Caddy won’t be your bottleneck unless you get to very high amounts of requests per second. Don’t worry about premature optimization.
Sorry, I’m not aware of any that use Caddy v2 yet, @matt might know of some though. I figure this is an area where we’ll need some documentation though.
Alternatively, you could use CertMagic as a library if the main thing you need is automatic HTTPS. It’s the library that’s at the core of Caddy to provide this. There’s plenty of people using it (but unfortunately I can’t really offer any examples, I’m not following who uses it very closely).
I’d go so far as to say ludicrous amounts.

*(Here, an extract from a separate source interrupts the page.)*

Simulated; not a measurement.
{"formula": "Cu2Au2Bi", "space_group": "P4/mbm", "property": "optical response and colour of a metal", "method": {"name": "r²SCAN", "program": "dft", "known_error": "In our tests on 21 metals, its reflectance near 633 nm missed the measured one by 4 percentage points in the median, but by 19 to 28 in copper, TiN and AuAl₂, and in an earlier test by 38 in VN."}, "notes": ["The spectrum is that of independent particles, without local fields or spin–orbit coupling. The free electrons' damping isn't calculated, but taken as 0.1 eV. The transitions between bands are smeared by 0.1 eV, and their lifetimes, which would smooth peaks and dips, are left out.", "A reflectance is a flat surface's at normal incidence, and the colour is that of its mirror reflection in daylight. They and ε are means over polarisations. The film is free-standing and has that mean ε, and the sunlight is AM1.5G. The sphere is far smaller than the wavelength, and a value for a range is a mean over photon energy.", "r²SCAN puts the filled d bands of Cu and Au too high, so any transitions from them begin too low, in a true metal by some tenths of an eV.", "The lowest plasmon is taken as the first energy at which ε₁ rises through zero with an ε₂ under 2, or under 5 if that zero is sharp. The strongest peak of energy loss can lie far higher. Over 8 eV ε₁ often grazes zero, so the plasmon can be many eV wide, and another zero could have counted. Its energy hasn't been tested against measurement."], "structure": {"cell": {"a": 7.453, "c": 3.136}, "sites": [["Cu", "4g", 0.1247, 0.6247, 0], ["Au", "4h", 0.336, 0.836, 0.5], ["Bi", "2a", 0, 0, 0]], "relaxed_in": "r²SCAN", "starting_structure": "a calculated one from the Alexandria database"}, "values": {"unscreened_plasma_energy_of_free_electrons_eV": 6.51, "least_unscreened_plasma_energy_over_polarisations_eV": 6.17, "polarisation_of_plasmon_and_onset": "none, as they are those of the mean ε", "lowest_plasmon_eV": 11.87, "interband_onset_eV": null, "reflectance_percent": {"450 nm": 63, "550 nm": 65, "633 nm": 66, "650 nm": 66}, "permittivity_at_633_nm": {"ε1": -10, "ε2": 24}, "interband_ε2": {"0.5 eV": 56, "0.75 eV": 48, "1 eV": 36, "1.25 eV": 32, "1.5 eV": 36, "2 eV": 23, "3 eV": 13, "5 eV": 6.2}, "plasmonic_quality_−ε1/ε2_at_633_nm": 0.44, "colour_CIELAB": {"L*": 85, "a*": 0, "b*": 2, "C*": 2}, "sunlight_absorbed_by_an_opaque_piece_percent": 30, "daylight_through_a_10_nm_film_percent": 19, "width_of_hyperbolic_range_eV": 0.0, "absorption_of_a_small_sphere_in_water_um2_per_um3": {"400 to 700 nm": 14, "700 to 1350 nm": 3.8}, "mean_interband_ε2_from_800_to_2500_nm": 40}, "ground_state": {"method": "r²SCAN", "program": "dft", "energy_above_hull_meV_per_atom": 126, "magnetic_order": "none"}, "notes_on_the_results": {"notes": ["The free electrons' plasma energy is 6.51 eV (6.7 across c and 6.2 along c). With the transitions between bands, the lowest plasmon lies at 11.87 eV, where the mean ε₁ rises through zero and ε₂, with the free electrons' part, is 1.4.", "The mean ε₂ of the transitions between bands is already over 1 at 0.3 eV, the lowest energy that is looked at, so no onset is given. A clear window, in which it stays under 1 just above the plasmon, is looked for only where the plasmon lies under 5 eV.", "At 633 nm, by axis, ε is −6.7 + 24i across c and −18 + 23i along c. Depending on the polarisation, it reflects 62% across c and 73% along c, a contrast of 10 points by the unrounded values.", "The absorption of a small sphere of it in water has no strong, clear peak between 0.5 and 5 eV, but rises to 86 μm² per μm³ by 5 eV. The sphere's plasmon needs ε₁ near −3.5 and a small ε₂."]}, "run_times": {"this_property": ["r²SCAN single point with independent-particle optics (10 atoms, 350 k-points, 175-point k-mesh for the optics, 145 bands, k·p interpolation between the k-points): 2.2 min on 4 vCPUs (Intel Xeon)."]}}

Just to back this point up a bit, Caddy is a Golang web server, and not only are these kinds of servers deployed by some seriously huge enterprises in service of major traffic, so far even just for Caddy 2 we’ve seen extremely optimistic benchmarks and extremely pessimistic ones, varying wildly based on what it’s being compared to (e.g. vs. highly specialized / optimized code, or vs. out-of-the-box standard nginx) and what hardware it’s run on.
Caddy v2 will serve you with distinction, right up to the point where you need to eke out every single shred of perf you can, and have the skills and tools required to identify bottlenecks in your servers. At that stage, you’ll already know what you need to do.